Ernst Giselbrecht + Partner Architektur ZT GmbH

Location Bad Gleichenberg, Styria, Austria
Year 2007
Categories Architectural Design  >  Office buildings

Description

For many years, Ernst Giselbrecht has been involved in just as many projects that focus on the topic of contemporary façades. He has been able to consistently implement the continually evolving vision of dynamic facades with his design for the Kiefer Technic Showroom. This was made possible by a building assignment which allowed an almost playful light-heartedness and a developer who placed
the highest value on technical perfection and could produce the facade elements in his in-house development department.

The task was the construction of a new showroom, an addition to the production halls of the Kiefer metal construction company in Bad Gleichenberg, Styria. The two-storey, free-form shape in the floor plan sits offset in front of the narrow edge of the existing building and is accessible via a delicate metal bridge off to the side. The partly two-storey ground floor provides plenty of space for the open
presentation of products between a few narrow columns. A staircase leads to the gallery on the upper floor with an office and meeting area, as well as a link to the adjacent production hall.

However, the most important element of the building is the two-shell glass-aluminium facade, which, with its gentle arch, is both subtle and unmissable and acts as the company’s new calling card.
Moveable, perforated aluminium panels sit in front of the floor-to-ceiling glass elements. Powered by electric motors which can be individually controlled using a BUS/PLC system, they form a dynamic, three-dimensional folded structure over just 29x8 metres. Centrally or individually controlled, they allow one to change amount of sunlight, lighting mood and view, as well as the external effect.

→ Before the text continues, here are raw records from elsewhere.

Computed values

Task: estimate the r2SCAN+D3(BJ)-ATM result for In₂CO(11-20) (R3m) (7.4 Å thick film) (remark: doubtful: it includes the strain energy of another functional's geometry).
Answer: surface energy γ 1.1 J m-2

Task: estimate the MACE-MPA-0 (machine-learned potential) result for a (0001) slab of Mg₃Au intermetallic (P6₃/mmc) (4.3 Å thick film).
Answer: surface energy γ 0.8 J m-2

Q: What does DFT-PBE give for GeSc₂Se₂Te₂(100) (Imm2) (8.4 Å thick film)?
A: The surface energy γ is 0.2 J m-2.

Task: estimate the DFT-PBEsol result for a (100) slab of calcium palladium silicide CaPd₂Si₂ (I4/mmm) (8.3 Å thick film).
Answer: surface energy γ 1.3 J m-2

Task: estimate the r2SCAN+rVV10 result for a (100) slab of cerium cobalt silicide CeCo₂Si₂ (I4/mmm) (7.8 Å thick film).
Answer: surface energy γ 2.2 J m-2

Experiment gives the (110) surface of InP (F-43m) a surface energy of 0.86 J/m² ((110) face, fracture surface energy).
Task: estimate the DFT (LDA) result for the (110) surface of zinc-blende InP (F-43m) (12.5 Å film) (remark: doubtful: it includes the strain energy of another functional's geometry).
Answer: surface energy γ 0.8 J m-2

Task: estimate the DFT-PBE result for a (100) slab of Co₆Pd intermetallic (C2/m) (12.6 Å thick film).
Answer: surface energy γ 2.1 J m-2

Task: estimate the DFT-PBEsol result for ordered Ga₀.₆Al₀.₄Sb(11-20) (R3m) (6.5 Å thick film).
Answer: surface energy γ 0.6 J m-2

Task: estimate the DFT-PBEsol result for L12 HfIr₃(111) (9.1 Å thick film).
Answer: surface energy γ 2.8 J m-2

Experiment gives SiO2 (quartz, P3121) a mean surface energy of 0.78 J/m² (powder).
Q: What does PBE+D3 give for the (0001) surface of α-quartz SiO2 (P3221) (14.7 Å film) (remark: doubtful: it includes the strain energy of another functional's geometry)?
A: The surface energy γ is 2.3 J m-2.

Task: estimate the PET-OMat-S (machine-learned potential) result for the (001) surface of CoPd (Fd-3m) (7.5 Å film).
Answer: surface energy γ 1.7 J m-2

Q: What does r2SCAN+rVV10 give for MnP-type NiSi(001) (11.3 Å thick film) (remark: doubtful: it includes the strain energy of another functional's geometry)?
A: The surface energy γ is 2.3 J m-2.

Q: What does WC give for a (001) slab of nickel sulfide NiS₂ (Pnma) (11.1 Å thick film) (remark: doubtful: it includes the strain energy of another functional's geometry)?
A: The surface energy γ is 0.7 J m-2.

Task: estimate the PET-OMat-S (machine-learned potential) result for a (10-10) slab of calcium lithium arsenide CaLiAs (P-62m) (18.6 Å thick film).
Answer: surface energy γ 0.9 J m-2

Task: estimate the SevenNet-0 (machine-learned potential) result for a (001) slab of AgCuSn intermetallic (I4/mmm) (19.2 Å thick film).
Answer: surface energy γ 0.3 J m-2

Q: What does DFT-PBE give for B2 CoAl(110) (Pm-3m) (12.0 Å thick film) (remark: doubtful: it includes the strain energy of another functional's geometry)?
A: The surface energy γ is 2.1 J m-2.

Task: estimate the DFT-PBE result for a (100) slab of hafnium zirconium nitride HfZr₂N₃ (C2/m) (20.6 Å thick film).
Answer: surface energy γ 1.4 J m-2

Q: What does DFT-PBEsol give for a (001) slab of Ni₃Sn₄ intermetallic (C2/m) (15.0 Å thick film)?
A: The surface energy γ is 1.1 J m-2.

Q: What does DFT-PBE give for a (100) slab of lanthanum rhodium germanide LaRhGe₃ (I4mm) (4.5 Å thick film)?
A: The surface energy γ is 1.0 J m-2.

Task: estimate the DFT (LDA) result for CdHgSSe(11-20) (R3m) (8.5 Å thick film).
Answer: surface energy γ 0.4 J m-2

Task: estimate the EAM (force field) result for the (0001) surface of AuAg2 (P-3m1) (7.2 Å film).
Answer: surface energy γ 0.8 J m-2

Task: estimate the DFT-PBEsol result for the (010) surface of ZrTiSi2 (Pmc21) (5.2 Å film) (remark: doubtful: it includes the strain energy of another functional's geometry).
Answer: surface energy γ 2.6 J m-2

Task: estimate the DFT-PBE result for beta-TaNO(001) (5.1 Å thick film).
Answer: surface energy γ 1.4 J m-2

Task: estimate the PET-OMAD-S (machine-learned potential) result for ordered Zn₀.₅Cd₀.₅O(110) (P4/mmm) (9.0 Å thick film).
Answer: surface energy γ 0.5 J m-2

In addition to structural, maintenance and weather-related (e.g. strong winds in the case of moveable external parts) requirements for the building shell, the architectural dimensions were also of equal importance for Ernst Giselbrecht: the facade as a separation between the private and public spheres, and as a representative face of the building. Innovative technologies allow a dynamic facade design, which, when carefully utilised, allows for the further development of the functional, social and aesthetic aspects of traditional facades with the added benefit of variability. The dynamic shell puts the emphasis not on its separating but on its mediating qualitites and becomes a method of communication between the buildings, with the environment and with people.

At its opening, this prototype proved the poetic potential of dynamic facades and, with the help of an ingeniously choreographed ‘ballet’, made it to the Venice Biennale and became a YouTube hit.